- [Work to complete]:
According to the text excerpt about log monitoring, who manages the transfer time of a log?

- [Text excerpt]:
================
However if the number of instances constituting the service system of the user becomes enormous, the number of pollings of the individual collection also becomes enormous, and load on the monitoring server increases. Therefore it is not preferable to execute polling of an individual collection all the time.
Present EmbodimentIn the present embodiment, the monitoring server analyzes a time block when transfer of a log tends to be omitted and a log bottleneck occurs, which causes monitoring omission, detects a sign of generation of the monitoring omission for each monitoring target instance of the service system, and executes polling of an individual collection for the instance where the sign is detected until the log bottleneck is cleared.
A problem of analyzing the time block when a monitoring omission is generated is that the transfer time of the logs is unable to be known. In other words, it is possible to specify a monitoring omission log by comparing the logs in the log management DB, which were already collected by the monitoring server, with the already transferred logs in the log DB in the maintenance information storage device 14. However the log transfer time at each instance is unknowable, which means that it is impossible to analyze the time block when load concentration was generated and log transfer was not executed, causing a delay in transfer of the log. As mentioned above, the user sets the transfer interval for each instance in the user contract. However the transfer time of a log is under management of the cloud computing service provider, which is information that is not needed to monitor the cloud computing service, so generally the monitoring server, operated by the user, is unable to acquire the transfer time.
As mentioned above, it is impossible to know the transfer time at each instance. Therefore it is assumed that the monitoring omission log A1 was detected by comparing the logs in the log DB in the maintenance information storage device 14 with the logs in the log management DB on the monitoring server side. The generation time of the log A1, which is needed as monitoring information, is included in the data of the log A1. However the transfer time at the instance A which generated the log A is unknown. Hence all that can be estimated is that the time block, when transfer omission that caused the monitoring omission of the log A1 was generated and the log bottleneck occurred due to the transfer delay, is at least before the collection time 13:42 and later than the generation time 13:22 of the log A1.
The estimated time block when the log bottleneck occurred, due to the transfer delay, is long, and executing the polling of the individual collection for the instance A for such a long time causes a heavy load on the monitoring server. If the log transfer time at the instance A were able to be known, then it can be correctly estimated that, for example, the transfer omission was generated at the transfer time 13:30 after the generation time of the monitoring omission log A1, and the transfer was restarted at the next transfer time 13:40. As a result, the polling of the individual collection can be executed for the instance A in a period from the transfer time 13:30 when the transfer omission was generated to the transfer time 13:40 when the transfer restarted, and the monitoring omission log A1 is able to be collected in a timely manner in the individual collection in the shortest time block 13:30-13:40.
================
- [Information shown]:
Computed values

Within DFT (PBEsol), As2SiZn [R3m] (+2% (11-20) biaxial strain) is found to have a lowest zone-center optical phonon frequency (negative if imaginary) of 63.06 cm^-1.
Within DFT (r2SCAN), BiCa2Cd2P2SbSr2 [Cm] (in the unit cell of Sr2Ca2Mg2P2BiSb) is found to have a lowest zone-center optical phonon frequency (negative if imaginary) of 42.43 cm^-1.
Within DFT (r2SCAN), CuGaLaNi [R3m] (uniaxial strain ε = +1.5% along [1-100]) is found to have a lowest zone-center optical phonon frequency (negative if imaginary) of 80.94 cm^-1.
Within DFT (PBEsol), BrClH4O2Sr [Cm] is found to have a lowest zone-center optical phonon frequency (negative if imaginary) of 30.95 cm^-1.
In5Mg3Pt4 [P-43m] was studied in DFT (PBEsol), where its lowest zone-center optical phonon frequency (negative if imaginary) equals 76.25 cm^-1.
Within DFT (PBEsol), BaCaCdO3 [Cmcm] is found to have a lowest zone-center optical phonon frequency (negative if imaginary) of -40.79 cm^-1, a mean electronic dielectric constant ε_∞ of 4.407 and a directionally averaged long-wavelength refractive index of 2.099.
In3IrLa4 [Pmm2] was studied in DFT (PBEsol), where its lowest zone-center optical phonon frequency (negative if imaginary) equals -34.35 cm^-1.
Ga2MgSc3 [P4/mmm] (in the unit cell of Sc3ZnGa2) was studied in DFT (r2SCAN), where its lowest zone-center optical phonon frequency (negative if imaginary) equals 116.2 cm^-1.
BaBr6Ge2 [C2/m] (in the unit cell of PbGe2Br6) was studied in r²SCAN+rVV10, where its lowest zone-center optical phonon frequency (negative if imaginary) equals -43.12 cm^-1.
Ge5Si3 [Pm] (+3.6% biaxial strain in the (001) plane) was studied in DFT (PBEsol), where its lowest zone-center optical phonon frequency (negative if imaginary) equals 63.09 cm^-1.
AuGaHf [F-43m] was studied in PET-OMAD-S (machine-learned potential), where its lowest zone-center optical phonon frequency (negative if imaginary) equals 159.3 cm^-1, its average κ_L at 300 K equals 14.74 W/mK and its directionally averaged lattice thermal conductivity at 300 K without isotope scattering equals 14.85 W/mK.
AgPdZn3 [C2/c] (P = 7.5 GPa) was studied in PET-OMAD-S (machine-learned potential), where its lowest zone-center optical phonon frequency (negative if imaginary) equals 58.50 cm^-1.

Calculated properties

Calculations on a (11-20)-oriented TiAlO3 surface in R3c (thickness t = 9.9 Å) with MACE-MPA-0 (machine-learned potential) yield a surface energy of 1.20 J/m2.

With MACE-MPA-0+D3(BJ) (machine-learned potential), we obtain for Ge$_\text{Ga}$ (site 1 of 2) in ε-GaTe (1-in-16 replacement) a substitution energy of 0.85 eV.

Calculations on the (100) surface of Li3Cl2I in I4/mmm (3.9 Å film) with HSE06 yield an ionization energy of 6.11 eV.

Calculations on the (100) surface of AlB2N2P in Imm2 (6.7 Å film) with PBEsol yield an ionization energy of 4.19 eV.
We ran DFT (PBEsol) on Ge_{As} in InAl3N3As (Pm) (1 in every 4 substituted) and found that its density of states within about 0.4 eV of the Fermi level is 0.123 states/eV per atom.
We ran DFT (PBEsol) on neutral B_{i} in Fe6AlSn (P4/mmm) (32-site supercell) and found that its density of states within about 0.4 eV of the Fermi level is 0.849 states/eV per atom, its spin polarisation near the Fermi level is -22.51 %, its net spin moment of the cell is 44.89 μB and its largest spin moment on one atom is 2.604 μB.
DFT results

TaVFe2Sb2 (space group Pm) by hybrid DFT (HSE06) -> calculated least direct gap 0.39 eV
Computed values

cubic strontium nitrate (Sr(NO3)2) (space group Pa-3) / RPBE / aggregate shear modulus: 6.53 GPa / Young's modulus (isotropic average): 17.4 GPa / isotropic Poisson's ratio: 0.331 / elastic stiffness constant C11: 24.0 GPa / elastic stiffness constant C12: 13.7 GPa / elastic stiffness constant C13: 13.7 GPa [expt.: shear modulus 13.8 GPa (298 K, Hill average of single-crystal elastic constants), Young's modulus 36 GPa (298 K, Hill average of single-crystal elastic constants), Poisson's ratio 0.347 (293 K, Hill average of single-crystal elastic constants), C11 42.55 GPa (cubic, single crystal, 293 K), C12 29.21 GPa (293 K, ultrasonic)]
gamma'-molybdenum monocarbide / revPBE+D3 / aggregate shear modulus: 147 GPa / Young's modulus (isotropic average): 387 GPa / isotropic Poisson's ratio: 0.319 / elastic stiffness constant C11: 530 GPa / elastic stiffness constant C12: 175 GPa / elastic stiffness constant C13: 337 GPa [expt.: MoC (phase not stated): Poisson's ratio 0.2038 (298 K, sample density 7.60 g/cm3, not fully dense)]
wurtzite InN (space group P63mc) / optB86b-vdW / aggregate shear modulus: 52.1 GPa / Young's modulus (isotropic average): 138 GPa / isotropic Poisson's ratio: 0.322 / elastic stiffness constant C11: 205 GPa / elastic stiffness constant C12: 101 GPa / elastic stiffness constant C13: 83.2 GPa [expt.: C12 104 GPa (298 K); InN (P63mc): C11 225 GPa (film, grazing-incidence inelastic x-ray scattering), C13 108 GPa (film, grazing-incidence inelastic x-ray scattering)]
Tb3Fe5O12 garnet / vdW-DF3-opt2 / aggregate shear modulus: 69.6 GPa / Young's modulus (isotropic average): 182 GPa / isotropic Poisson's ratio: 0.310 / elastic stiffness constant C11: 254 GPa / elastic stiffness constant C12: 112 GPa / elastic stiffness constant C13: 112 GPa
Simulation summary

Within DFT (PBE), VMoS₅ [I4mm] (at 8 GPa) is found to have a calculated band gap of 0.00 eV. PbSnSeTe [P4/mmm] (at 4 GPa) was studied in TPSS, where its calculated band gap equals 0.00 eV. In the lab, AlSb (F-43m) shows a band gap of 1.6 eV (300 K). Within GW (G0W0@PBE), AlSb is found to have a calculated band gap of 1.66 eV. Within GLLB-SC, Ga₃AsP₂O₁₂ [C2] is found to have a calculated band gap of 6.85 eV. Within DFT (PBEsol), Fe₇Co₄Ni₃ [Pm] (+1.5% shear strain between [001] and [010]) is found to have a calculated band gap of 0.00 eV. Cs2TlInF6 [Fm-3m] was studied in DFT-LDA, where its calculated band gap equals 3.66 eV. In the lab, unstrained BAs (zincblende, F-43m) shows a band gap of 1.82 eV. Within GW (G0W0@PBE), cubic BAs (-0.5% biaxial strain in the (001) plane) is found to have a calculated band gap of 1.73 eV. Experiment gives unstrained AuZn (CsCl type, Pm-3m) a band gap of 0 eV (a metal, no gap). β′-AuZn (+3% shear strain between [001] and [110]) was studied in PBE+D4, where its calculated band gap equals 0.00 eV. Within r2SCAN meta-GGA, ordered Ta₀.₆₂₅Nb₀.₃₇₅C [R-3m] is found to have a calculated band gap of 0.00 eV. HfSSe [C2/m] (+1.2% shear strain between [010] and [100]) was studied in GW (G0W0@PBE), where its calculated band gap equals 1.07 eV. Li₄NBr [P-43m] was studied in DFT (PBEsol), where its calculated band gap equals 0.69 eV. ScInO3 [R32] was studied in TPSS, where its calculated band gap equals 3.03 eV. Within HSE06 hybrid DFT, InTaAs₂Cl₂ [Pm] (+0.8% biaxial strain in the (001) plane) is found to have a calculated band gap of 0.00 eV. Within HSE06 hybrid DFT, ScTaO₄ [P-4m2] (at 4.5 GPa) is found to have a calculated band gap of 4.08 eV. Within WC, Tl4Cl3Br [Pmmm] is found to have a calculated band gap of 1.39 eV. In experiments on GeO2 (P42/mnm), the band gap is 4.68 eV (rutile, 10 K, optical absorption). rutile GeO₂ [P4₂/mnm] was studied in PBE0@PBE, where its calculated band gap equals 4.18 eV. Experimentally, CuAl0.5Ga0.5O2 (alloy, R-3m) has a band gap of 2.84 eV (optical absorption). Cu₂GaAlO₄ [Pc] was studied in DFT (PBEsol), where its calculated band gap equals 0.34 eV. Measurements on unstrained Mn0.5Cd0.5S (alloy) find an optical gap of 2.24 eV (powder, direct-gap plot, (αhν)^2, diffuse reflectance Tauc plot). Within mBJ, CdMnS₂ [Cm] (on the lattice of CdZnS2) (remark: doubtful) is found to have a calculated band gap of 1.39 eV. Ag₂CoO₂ [R-3m] was studied in RPBE, where its calculated band gap equals 0.00 eV. In experiments on unstrained BaZrO3 (cubic perovskite, Pm-3m), the band gap is 4.8 eV (powder, UV-visible spectroscopy). cubic BaZrO₃ [Pm-3m] (+2.4% biaxial strain in the (110) plane) was studied in HSE06@PBE, where its calculated band gap equals 4.70 eV. Within AM05, Sn9Si7 [Cm] is found to have a calculated band gap of 0.00 eV. Within DFT (PBEsol), In₂Al₂S₃Se [Pm] (-1.5% biaxial strain in the (010) plane) is found to have a calculated band gap of 1.30 eV. Measurements on K3Sb (Fm-3m) find a band gap of 1.4 eV (cubic, p-type). cubic K3Sb [Fm-3m] was studied in HSEsol, where its calculated band gap equals 1.46 eV. ordered Hf₀.₂₅Ti₀.₇₅O₂ [Cm] (+6.75% shear strain between [100] and [010]) was studied in GFN1-xTB (tight binding), where its calculated band gap equals 1.99 eV.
DFT results

hexagonal Sr2Cu2SiGe in P-6m2 / DFT-PBEsol / electronic density of states near the Fermi level (within about 0.2 eV): 0.752 states/eV per atom / arithmetic mean of the Voigt and Reuss shear moduli: 29.69 GPa / E_VRH: 76.72 GPa / elastic stiffness constant C11: 113.5 GPa / elastic stiffness constant C12: 65.40 GPa / elastic stiffness constant C13: 30.11 GPa
cubic HfFeIrIn in F-43m, biaxially strained by +2.4% in the (110) plane / vdW-DF / electronic density of states near the Fermi level (within about 0.2 eV): 0.353 states/eV per atom / Fermi velocity averaged over the Fermi surface: 2.149 10⁵ m/s / E_strain: 17.68 meV atom⁻¹ / mean in-plane normal stress in the tension-positive convention: 6.525 GPa
tetragonal Ti2Au2Cu2InAl in P-4m2 / r2SCAN+rVV10 / electronic density of states near the Fermi level (within about 0.2 eV): 0.446 states/eV per atom
rhombohedral PdRuF6 in R-3, ε_biax = +1% in the (0001) plane, all other strains zero / DFT-r2SCAN (remark: doubtful: two programs disagree under PBEsol) / electronic density of states near the Fermi level (within about 0.2 eV): 0.565 states/eV per atom / E_strain: 0.669 meV atom⁻¹
cubic ZrTaMo2 in Fm-3m / DFT (LDA) / electronic density of states near the Fermi level (within about 0.2 eV): 1.065 states/eV per atom / Fermi velocity averaged over the Fermi surface: 5.569 10⁵ m/s
trigonal HfZrN in P3m1 / DFT (LDA) / electronic density of states near the Fermi level (within about 0.2 eV): 0.942 states/eV per atom / Fermi velocity averaged over the Fermi surface: 2.679 10⁵ m/s
tetragonal V3Al in P4/mmm / AM05 / electronic density of states near the Fermi level (within about 0.2 eV): 0.729 states/eV per atom / Fermi velocity averaged over the Fermi surface: 2.839 10⁵ m/s
YCuPdIn in F-43m, on the lattice of YPtPdIn / DFT-HSE06 / electronic density of states near the Fermi level (within about 0.2 eV): 0.484 states/eV per atom / Fermi velocity averaged over the Fermi surface: 6.600 10⁵ m/s
tetragonal PdNiSi in P42/mmc / GAM / electronic density of states near the Fermi level (within about 0.2 eV): 0.577 states/eV per atom / arithmetic mean of the Voigt and Reuss shear moduli: 41.91 GPa / E_VRH: 115.8 GPa / elastic stiffness constant C11: 220.4 GPa / elastic stiffness constant C12: 109.7 GPa / elastic stiffness constant C13: 152.0 GPa
tetragonal Zr3ScCd4 in I4mm / r2SCAN+SOC / electronic density of states near the Fermi level (within about 0.2 eV): 0.511 states/eV per atom
cubic MoGe in Pm-3m, cell parameters taken from MoSi / HSEsol / electronic density of states near the Fermi level (within about 0.2 eV): 0.889 states/eV per atom
hexagonal Ni6GeSi2 in P-6 / DFT-r2SCAN / electronic density of states near the Fermi level (within about 0.2 eV): 0.317 states/eV per atom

Q: What does PBEsol, Reuss's bound at 300 K, on the crystal relaxed again in that give for AuIn2 (space group Fm-3m, #225)?
A: The bulk modulus is 63 GPa.

Task: estimate the HSE06 result for Be2SiO4 (space group R-3).
Answer: bulk modulus 191 GPa
Experiment gives Be2SiO4 (R-3) a bulk modulus of 201 GPa (phenakite, high-pressure diffraction).

Task: estimate the BEEF-vdW, Reuss's bound, as under hydrostatic pressure result for 1T-TiSe2 (space group P-3m1, #164).
Answer: bulk modulus 9 GPa

Task: estimate the r²SCAN+D3 result for Nb4AlC3 MAX phase.
Answer: bulk modulus 233 GPa

Task: estimate the revPBE+D3 result for YCu2 (space group Imma).
Answer: bulk modulus 96 GPa

Task: estimate the optB86b-vdW result for GdAl2 (space group Fd-3m, #227).
Answer: bulk modulus 78 GPa
In experiments on GdAl2 (Fd-3m), the bulk modulus is 78 GPa.

Task: estimate the PBE+D3 result for skutterudite CeRu4Sb12.
Answer: bulk modulus 106 GPa
In experiments on it, the bulk modulus is 96.6 GPa (filled skutterudite, single crystal, 4.2 K, ultrasonic phase comparison).

Q: What does r²SCAN+D4 give for MAX-phase Ti2GaN?
A: The bulk modulus is 175 GPa.
As measured, Ti2GaN (P63/mmc) has a bulk modulus of 189 GPa (powder, synchrotron XRD in a diamond anvil cell to 50 GPa).

Q: What does LDA give for hexagonal Ti5Si3?
A: The bulk modulus is 157 GPa.
When it is measured, the bulk modulus is 140 GPa (single crystal, Hill average of elastic constants measured by resonance).

Q: What does revPBE give for α-Sr3(PO4)2 (space group R-3m, #166)?
A: The bulk modulus is 68 GPa.
In the lab, it shows a bulk modulus of 89.5 GPa (powder, room-temperature synchrotron XRD in multianvil press to 20 GPa).

Q: What does optB86b-vdW give for Ni2SiO4 (space group Fd-3m)?
A: The bulk modulus is 212 GPa.
As measured, it has a bulk modulus of 227 GPa (single crystal, single-crystal X-ray diffraction in a diamond cell).

Q: What does r²SCAN+rVV10, Reuss's bound, as under hydrostatic pressure give for otavite (CdCO3) (space group R-3c, #167)?
A: The bulk modulus is 104 GPa.
Experiment gives CdCO3 (R-3c) a bulk modulus of 98 GPa (powder, 295 K, X-ray P-V data to 7.3 GPa).

Q: What does revPBE give for orthorhombic perovskite CaZrO3?
A: The bulk modulus is 142 GPa.
In the lab, it shows a bulk modulus of 154 GPa.

Task: estimate the BLYP result for Bi12TiO20 (space group I23).
Answer: bulk modulus 37 GPa

Task: estimate the revPBE result for SmScO3 (space group Pnma, #62).
Answer: bulk modulus 151 GPa

Q: What does r²SCAN0 give for C49 ZrSi2?
A: The bulk modulus is 140 GPa.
================
- [Answer space]:
The cloud computing service provider.